The Best Premium Brush: Kent BRD2 Boar Bristle Beard Brush
Conrad told us that he personally looks for brushes with blended bristles that provide a mix of soft and firm textures. And Kent’s high-end beard brush fits the bill, although it’s more of an investment than our other picks. Kent uses a unique combination of bristles, which are cut at a 45-degree angle to penetrate deeper into the beard. The long, soft bristles reach skin and new hair, while the short, firm bristles help control scruff. The BRD2 brush also features a unique angled handle for an ergonomic grooming experience.
The Best Versatile Beard Brush: Beardbrand Beard Brush
Beardbrand is a relative newcomer to the grooming world, with a suite of products for washing and styling those whiskers. We love that this brush comes in three different styles—round, oval, and with a handle—all with natural stiff bristles. If we had to pick one, we’d recommend the oval brush, which has a fine wood handle with grooves on the side for a smooth grip.
The Best Soft Bristle Beard Brush: Wahl Travel Beard Brush
Beard brushes can feel irritating to the skin—and they’re supposed to. Otherwise, they wouldn’t be very good exfoliators, and those overlooked follicles wouldn’t get the TLC they need. But if you want softer bristles for sensitive skin, then reach for Wahl’s travel brush. This pocket-sized tool uses beech wood and soft boar bristles to evenly distribute product and smooth out your facial hair.
The Best Large Beard Brush: Live Bearded Boar’s Hair Beard Brush
Live Bearded is a small grooming outfit known for its washes and butters, but it also makes a stellar brush beloved by one of our testers. The larger handle and width gives you fuller coverage while brushing. The bristles aren’t too firm if you’re worried about irritation, but still tough enough to control itching, flaking, and tangles.
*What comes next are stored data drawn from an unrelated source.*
Relaxed surfaces of YAgZnAs2 (P3m1)

Miller indices refer to the conventional cell with roughly a = 4.2 Å, c = 6.8 Å. A slab's termination, or an adsorbate's site, needn't be the most stable one. Unless it was free, the lattice is the bulk crystal's, which may come from another functional.

A (11-20) slab (5 Ag, 10 As, 5 Y and 5 Zn atoms), relaxed in r2SCAN:
25
Lattice="6.8673 0 0 0 7.2986 0 0 0 23.7277" pbc="T T F"
As 5.194 2.289 7.362
As 1.646 4.917 7.647
Ag 4.356 4.771 7.677
Y 6.822 7.275 7.913
Zn 2.797 2.717 8.068
Y 6.721 3.61 9.608
Ag 4.376 1.256 9.674
Zn 2.479 5.99 9.734
As 5.184 6.074 9.736
As 1.637 1.203 9.806
Y 6.713 -0.001 11.864
As 5.192 2.447 11.864
Zn 2.615 2.495 11.864
As 1.559 4.834 11.864
Ag 4.232 4.907 11.864
As 1.637 1.203 13.921
Zn 2.479 5.99 13.993
As 5.184 6.074 13.992
Ag 4.376 1.256 14.053
Y 6.721 3.61 14.119
Zn 2.797 2.717 15.66
Y 6.822 7.275 15.815
Ag 4.356 4.771 16.051
As 1.646 4.917 16.08
As 5.194 2.289 16.366

A (11-20) slab with CO added as an adsorbate (5 Ag, 10 As, 1 C, 1 O, 5 Y and 5 Zn atoms), relaxed in r2SCAN with the first 15 atoms held:
27
Lattice="6.8673 0 0 0 7.2986 0 0 0 23.7277" pbc="T T F"
As 5.194 2.289 6.112
Ag 4.356 4.771 6.427
As 1.646 4.917 6.397
Y 6.822 7.275 6.663
Zn 2.797 2.717 6.818
Ag 4.376 1.256 8.424
Y 6.721 3.61 8.358
Zn 2.479 5.99 8.484
As 5.184 6.074 8.486
As 1.637 1.203 8.556
Y 6.713 -0.001 10.614
As 5.192 2.447 10.614
Zn 2.615 2.495 10.614
As 1.559 4.834 10.614
Ag 4.232 4.907 10.614
As 1.656 1.219 12.661
Zn 2.49 6.02 12.714
As 5.179 6.04 12.747
Ag 4.386 1.231 12.817
Y 6.75 3.587 12.855
Zn 2.857 2.783 14.357
Y 6.8 7.235 14.587
As 1.705 4.932 14.8
Ag 4.445 4.865 14.985
As 5.221 2.324 15.102
C 5.3 6.441 16.539
O 4.818 6.351 17.567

For avoiding dandruff and whipping messy beards into shape, it’s a long-lasting brush that won’t let you down.
The Best Heavy-Duty Beard Brush: Seven Potions Beard Brush
Seven Potions is a UK-based company, and one of the countless men’s grooming brands that have come into being in the last decade. Its compact brush is a popular pick on Amazon, and it uses a combination of pear wood and first-cut boar bristles. First-cut bristles are extra firm, so this is a good choice for guys with thick facial hair, beard dandruff, or stubborn flyaway hairs. The size is also just right—not too big, not too small.
The Best Vegan Beard Brush: Horace Vegan Beard Brush
A different Horace exfoliating product recently nabbed a spot in the 2023 GQ Grooming Awards. In addition to that excellent face mask, the brand also has a beard brush that doesn’t use boar’s hair (or any other animal products). So for bearded vegans, this is our top choice. Made in Germany, the brush uses bristles made from vegetable fiber and agave leaf as well as a colorful beech wood handle to keep your whiskers as well groomed as any carnivore’s.
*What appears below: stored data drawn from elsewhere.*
Relaxed surfaces of YPt2Al (P63/mmc)

Miller indices refer to the conventional cell with roughly a = 4.4 Å, c = 8.7 Å. A slab's termination, or an adsorbate's site, needn't be the most stable one. Unless it was free, the lattice is the bulk crystal's, which may come from another functional.

A (0001) slab (4 Al, 8 Pt and 4 Y atoms), relaxed in r2SCAN with the first 8 atoms held:
16
Lattice="4.3123 0 0 -2.1562 3.7346 0 0 0 32.2534" pbc="T T F"
Y 2.156 1.245 12.278
Pt 0 2.49 13.836
Al 0 0 14.592
Pt 2.156 1.245 15.347
Y 0 2.49 16.906
Pt 2.156 1.245 18.464
Al 0 0 19.22
Pt 0 2.49 19.975
Y 0 2.49 7.81
Pt 2.156 1.245 9.131
Al 0 0 9.965
Pt 0 2.49 10.706
Y 2.156 1.245 21.546
Pt 0 2.49 23.071
Al 0 0 23.902
Pt 2.156 1.245 24.392

A (10-13) slab (20 Al, 40 Pt and 20 Y atoms), relaxed in r2SCAN:
80
Lattice="8.6247 0 0 2.1562 14.5326 0 0 0 27.1929" pbc="T T F"
Al 8.624 2.911 7.886
Y 2.137 5.439 8.725
Y 6.488 5.441 8.724
Pt 8.625 0.577 8.783
Pt 4.313 0.759 8.834
Al 2.16 8.779 8.813
Al 6.464 8.781 8.821
Pt 4.321 10.164 8.852
Pt 8.615 10.168 8.854
Pt 4.311 7.356 9.042
Y 2.157 12.159 9.045
Y 6.467 12.212 9.047
Pt 2.119 2.527 9.051
Pt 6.505 2.527 9.051
Pt 8.624 7.374 9.059
Al 2.162 0.052 9.96
Al 6.464 0.051 9.959
Y 4.313 2.536 11.048
Y 8.624 2.5 11.032
Pt 2.157 7.318 11.001
Pt 6.467 7.32 11.001
Pt 4.317 12.208 10.956
Pt 8.62 12.206 10.954
Al 4.313 5.912 11.186
Al 8.624 5.907 11.197
Pt 2.157 4.487 11.435
Pt 6.468 4.488 11.436
Pt 2.156 14.103 11.414
Pt 6.469 14.097 11.41
Y 4.311 9.272 11.455
Y 8.625 9.27 11.455
Al 2.155 11.747 12.403
Al 6.47 11.746 12.399
Pt 4.312 4.476 13.389
Pt 8.624 4.457 13.381
Y 4.321 14.146 13.387
Y 8.618 14.146 13.388
Pt 2.157 9.333 13.462
Pt 6.468 9.335 13.459
Al 2.156 3.016 13.596
Al 6.469 3.016 13.596
Pt 4.312 11.231 13.731
Pt 8.626 11.229 13.734
Pt 4.313 1.575 13.812
Pt 8.625 1.556 13.804
Y 2.147 6.418 13.806
Y 6.476 6.419 13.805
Al 4.314 8.818 14.79
Al 8.623 8.819 14.794
Y 2.157 11.292 15.738
Y 6.469 11.294 15.738
Pt 2.156 1.545 15.757
Pt 6.469 1.544 15.757
Pt 4.313 6.462 15.779
Pt 8.624 6.467 15.783
Al 4.313 0.125 15.996
Al 8.624 0.12 16.007
Y 8.624 3.496 16.145
Y 4.313 3.532 16.161
Pt 2.152 8.357 16.237
Pt 6.474 8.358 16.239
Pt 4.312 13.246 16.192
Pt 8.627 13.244 16.192
Al 2.15 5.98 17.232
Al 6.473 5.981 17.234
Pt 2.193 3.505 18.142
Pt 6.432 3.505 18.142
Y 4.311 8.406 18.148
Y 8.626 8.352 18.146
Pt 6.469 13.19 18.134
Pt 2.157 13.209 18.151
Pt 2.148 10.4 18.341
Pt 6.479 10.397 18.339
Pt 8.624 5.273 18.359
Pt 4.312 5.455 18.41
Al 4.309 11.786 18.38
Al 8.629 11.784 18.372
Y 2.175 0.593 18.468
Y 6.449 0.591 18.469
Al 4.313 3.121 19.307

A (10-16) slab (16 Al, 32 Pt and 16 Y atoms), relaxed in r2SCAN:
64
Lattice="4.3123 0 0 0 24.244 0 0 0 25.785" pbc="T T F"
Pt 2.156 9.094 7.846
Y 2.156 17.236 7.844
Pt 2.156 0.81 7.912
Al 0 10.406 7.954
Al 2.156 22.601 8.024
Y 2.156 3.802 8.315
Pt 2.156 20.062 8.318
Pt 2.156 11.787 8.364
Y 0 13.617 9.05
Pt 0 21.725 8.97
Pt 0 5.49 9.118
Al 2.156 6.943 9.187
Al 0 19.109 9.267
Pt 0 8.271 9.456
Pt 0 16.517 9.467
Y 0 0.363 9.57
Y 2.156 10.042 10.55
Pt 2.156 18.229 10.532
Pt 2.156 2.161 10.617
Al 2.156 15.653 10.721
Al 0 3.576 10.789
Pt 2.156 5.026 11.019
Pt 2.156 13.054 10.953
Y 2.156 21.164 11.007
Pt 0 14.776 11.834
Y 0 6.753 11.971
Pt 0 22.91 11.975
Al 0 12.191 12.113
Al 2.156 0.087 12.215
Pt 0 1.532 12.411
Y 0 17.662 12.401
Pt 0 9.618 12.498
Pt 2.156 11.338 13.287
Y 2.156 3.295 13.384
Pt 2.156 19.424 13.374
Al 0 20.869 13.57
Al 2.156 8.765 13.672
Y 2.156 14.203 13.814
Pt 2.156 22.291 13.81
Pt 2.156 6.18 13.951
Pt 0 7.902 14.832
Pt 0 15.93 14.766
Y 0 24.036 14.778
Al 2.156 17.38 14.996
Al 0 5.303 15.064
Y 0 10.914 15.235
Pt 0 18.795 15.168
Pt 0 2.727 15.253
Y 2.156 20.593 16.215
Pt 2.156 4.439 16.318
Pt 2.156 12.685 16.329
Al 2.156 1.848 16.518
Al 0 14.013 16.598
Y 2.156 7.34 16.735
Pt 2.156 15.467 16.667
Pt 2.156 23.475 16.815
Pt 0 9.169 17.421
Pt 0 0.895 17.467
Y 0 17.154 17.47
Al 2.156 10.55 17.831
Al 0 22.6 17.761
Y 0 3.72 17.941
Pt 0 11.862 17.939
Pt 0 20.146 17.873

Do I Need to Use a Beard Brush?
Even if you already own a beard comb, you still need a brush. Brushes are for beard care, and combs are for beard styling—with a lot of gray area. (It might be best to pick up one of each.) To find the right brush for every guy, we talked to Matty Conrad, a go-to GQ beard expert who also designs his own beard care products at Victory Barber. Conrad agreed with our assessment that brushes are a true necessity. In a phone interview, he also told us that guys should look for brushes with stiff, natural bristles.